• World leaders’ conclusion papers over cracks, say critics
• David Cameron insists G20 summit made progress
• Financial markets unimpressed by progress
Phillip Inman and Patrick Wintour
Guardian
The G20 summit concluded this morning after failing to tackle growing concerns that currency wars between Washington and Beijing will undermine hard-won stability in the global economy.
A statement declaring that the group of developed and emerging nations will monitor developments for signs of countries artificially deflating their currencies gained a lukewarm welcome from critics who said the G20 had papered over the cracks of a problem that could jeopardise recovery from the financial crisis.
The summit set vague “indicative guidelines” to measure imbalances between their multi-speed economies but – calling a timeout to let tempers cool – left the details to be discussed in the first half of next year.
In the final statement of the summit, the group’s fifth since the financial crisis plunged the world into recession in 2008, the leaders vowed to move towards market-determined exchange rates and shun competitive devaluations.
The prime minister, David Cameron, said it was significant the G20 had recognised that global imbalances posed a problem and was alive to concerns of a race to the bottom.
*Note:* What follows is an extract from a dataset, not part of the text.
germanium. Barriers for holes were 0.7 eV too high on average, and Al₂O₃'s and HfO₂'s on silicon 0.9 to 2.3 eV too high. Nine of the alloy channels weren't compared, SiGe among them. The channel's gap, which the barrier for electrons subtracts, is unchecked, as are the density, the permittivity and the bonds.", "properties": {}}, "caveats": ["The potential feels no long-range field, and it sets where the ions near the interface end up, and so the interface's dipole. Melting eight pairs again in r²SCAN moved their mean barriers by up to 0.7 eV, and the standard errors leave that out.", "A stack has a gap if r²SCAN gives it over 0.3 eV at its one k-point. The others are averaged in, and the mean is unsound if they are the majority.", "By our own rule, a cell is partly crystallised if its cations' strongest Bragg peak is over half a perfect crystal's. Glassy ones have 0.15 to 0.4 of it, and some lie between.", "The hybrid's gaps of these glasses can miss those of real films by about 2 eV either way. Silica's is 9.9 eV against a measured 8.9 (Afanas'ev and Stesmans, 2000)."], "this_stack": {"electron_barrier_ev": 1.863, "hole_barrier_ev": 5.354, "r2scan_gap_at_one_k_point_ev": 1.244}, "mean_of_all_stacks": {"electron_barrier_ev": 2.825, "hole_barrier_ev": 4.393, "percent_with_a_gap": 90.0}, "partly_crystallised": false, "strongest_bragg_peak_of_the_cations": 0.162, "mean_atom_of_the_channel_faces": {"bonds_to_insulator_anions": 2.062, "bonds_to_insulator_cations": 0.0, "bonds_along_the_face": 0.0, "share_with_under_four_bonds": 0.0}, "largest_force_left_ev_angstrom": 0.114, "quench_ps": 15.3, "structure_from_learned_potential": {"lattice_angstrom": [[10.88, 0.0, 0.0], [0.0, 10.88, 0.0], [0.0, 0.0, 29.949]], "sites_fractional": [["Si", 0.9924, 0.9691, 0.4528], ["Si", 0.2778, 0.2826, 0.4562], ["Si", 0.987, 0.4841, 0.4493], ["Si", 0.2794, 0.7718, 0.4494], ["Si", 0.5216, 0.0081, 0.462], ["Si", 0.74, 0.2239, 0.4577], ["Si", 0.4968, 0.4827, 0.4587], ["Si", 0.7755, 0.7674, 0.4535], ["Si", 0.1328, 0.3758, 0.4076], ["Si", 0.3832, 0.1268, 0.4151], ["Si", 0.1316, 0.8717, 0.4056], ["Si", 0.3879, 0.6216, 0.4096], ["Si", 0.6296, 0.3679, 0.4121], ["Si", 0.881, 0.1191, 0.4113], ["Si", 0.6297, 0.8786, 0.4109], ["Si", 0.8765, 0.6258, 0.4072], ["Si", 0.0021, 0.2486, 0.3647], ["Si", 0.2559, 0.0066, 0.365], ["Si", 0.0021, 0.7495, 0.3621], ["Si", 0.2546, 0.5046, 0.3634], ["Si", 0.5016, 0.2488, 0.3652], ["Si", 0.7522, 0.0022, 0.364], ["Si", 0.5054, 0.7523, 0.3643], ["Si", 0.7482, 0.4975, 0.3645], ["Si", 0.125, 0.125, 0.3179], ["Si", 0.375, 0.375, 0.3179], ["Si", 0.125, 0.625, 0.3179], ["Si", 0.375, 0.875, 0.3179], ["Si", 0.625, 0.125, 0.3179], ["Si", 0.875, 0.375, 0.3179], ["Si", 0.625, 0.625, 0.3179], ["Si", 0.875, 0.875, 0.3179], ["Si", 0.0, 0.0, 0.2725], ["Si", 0.25, 0.25, 0.2725], ["Si", 0.0, 0.5, 0.2725], ["Si", 0.25, 0.75, 0.2725], ["Si", 0.5, 0.0, 0.2725], ["Si", 0.75, 0.25, 0.2725], ["Si", 0.5, 0.5, 0.2725], ["Si", 0.75, 0.75, 0.2725], ["Si", 0.125, 0.375, 0.227], ["Si", 0.375, 0.125, 0.227], ["Si", 0.125, 0.875, 0.227], ["Si", 0.375, 0.625, 0.227], ["Si", 0.625, 0.375, 0.227], ["Si", 0.875, 0.125, 0.227], ["Si", 0.625, 0.875, 0.227], ["Si", 0.875, 0.625, 0.227], ["Si", 0.0, 0.25, 0.1816], ["Si", 0.25, 0.0, 0.1816], ["Si", 0.0, 0.75, 0.1816], ["Si", 0.25, 0.5, 0.1816], ["Si", 0.5, 0.25, 0.1816], ["Si", 0.75, 0.0, 0.1816], ["Si", 0.5, 0.75, 0.1816], ["Si", 0.75, 0.5, 0.1816], ["Si", 0.125, 0.125, 0.1362], ["Si", 0.375, 0.375, 0.1362], ["Si", 0.125, 0.625, 0.1362], ["Si", 0.375, 0.875, 0.1362], ["Si", 0.625, 0.125, 0.1362], ["Si", 0.875, 0.375, 0.1362], ["Si", 0.625, 0.625, 0.1362], ["Si", 0.875, 0.875, 0.1362], ["Si", 0.0039, 0.002, 0.0931], ["Si", 0.248, 0.248, 0.0887], ["Si", 0.9975, 0.5034, 0.0911], ["Si", 0.2567, 0.7411, 0.0924], ["Si", 0.4963, 0.006, 0.0888], ["Si", 0.7484, 0.2488, 0.0904], ["Si", 0.5034, 0.499, 0.0897], ["Si", 0.7452, 0.7501, 0.0906], ["Si", 0.1201, 0.379, 0.0457], ["Si", 0.3664, 0.1221, 0.0391], ["Si", 0.1289, 0.8688, 0.0526], ["Si", 0.3831, 0.6269, 0.0432], ["Si", 0.6205, 0.3679, 0.0431], ["Si", 0.887, 0.1319, 0.0479], ["Si", 0.6268, 0.8821, 0.0451], ["Si", 0.8663, 0.6209, 0.0453], ["Si", 0.9782, 0.2789, 0.998], ["Si", 0.2529, 0.9635, 0.9997], ["Si", 0.9841, 0.7693, 0.0089], ["Si", 0.2683, 0.4796, 0.003], ["Si", 0.4741, 0.2691, 0.9943], ["Si", 0.7866, 0.9846, 0.006], ["Si", 0.4842, 0.7807, 0.9985], ["Si", 0.7602, 0.4778, 0.9982], ["Be", 0.7233, 0.4085, 0.841], ["O", 0.4164, 0.7356, 0.8732], ["Be", 0.3332, 0.0234, 0.7413], ["Be", 0.7811, 0.6348, 0.553], ["O", 0.0207, 0.4735, 0.7093], ["O", 0.2334, 0.3085, 0.7872], ["Be", 0.1356, 0.6729, 0.7944], ["O", 0.8935, 0.8483, 0.7614], ["O", 0.4388, 0.9781, 0.6046], ["Be", 0.9562, 0.3261, 0.8196], ["O", 0.4524, 0.7228, 0.5361], ["Be", 0.7118, 0.1778, 0.6087], ["O", 0.4544, 0.2885, 0.8202], ["O", 0.7696, 0.6249, 0.7628], ["O", 0.9536, 0.706, 0.6975], ["O", 0.8823, 0.7433, 0.5636], ["Be", 0.1182, 0.1103, 0.7015], ["O", 0.8367, 0.5196, 0.8485], ["O", 0.5125, 0.9693, 0.5183], ["O", 0.1083, 0.247, 0.7141], ["O", 0.9863, 0.6467, 0.7839], ["Be", 0.9817, 0.4892, 0.5391], ["Be", 0.5255, 0.0283, 0.5669], ["Be", 0.9699, 0.7171, 0.5998], ["O", 0.6901, 0.5374, 0.9552], ["Be", 0.9952, 0.7544, 0.7457], ["O", 0.0233, 0.586, 0.9014], ["Be", 0.873, 0.551, 0.7964], ["O", 0.223, 0.5203, 0.9519], ["O", 0.9384, 0.4261, 0.7798], ["Be", 0.4445, 0.6204, 0.762], ["O", 0.1284, 0.1456, 0.8737], ["Be", 0.3978, 0.227, 0.7], ["O", 0.0193, 0.0744, 0.6633], ["Be", 0.0456, 0.4473, 0.6183], ["Be", 0.5499, 0.0088, 0.7085], ["O", 0.4537, 0.516, 0.9178], ["O", 0.7464, 0.0646, 0.9646], ["Be", 0.5034, 0.4111,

He praised the G20 for putting in place a mechanism that will allow the International Monetary Fund to assess countries and the effects of their exchange rate policies.
Downplaying concerns the issue had been “kicked into the long grass” he said it was significant there was a timetable for addressing concerns at the next G20 summit in France.
He also hailed a point made in the communique that there was a critical, but narrow, window of opportunity to conclude the long-elusive Doha round of trade liberalisation talks launched in 2001.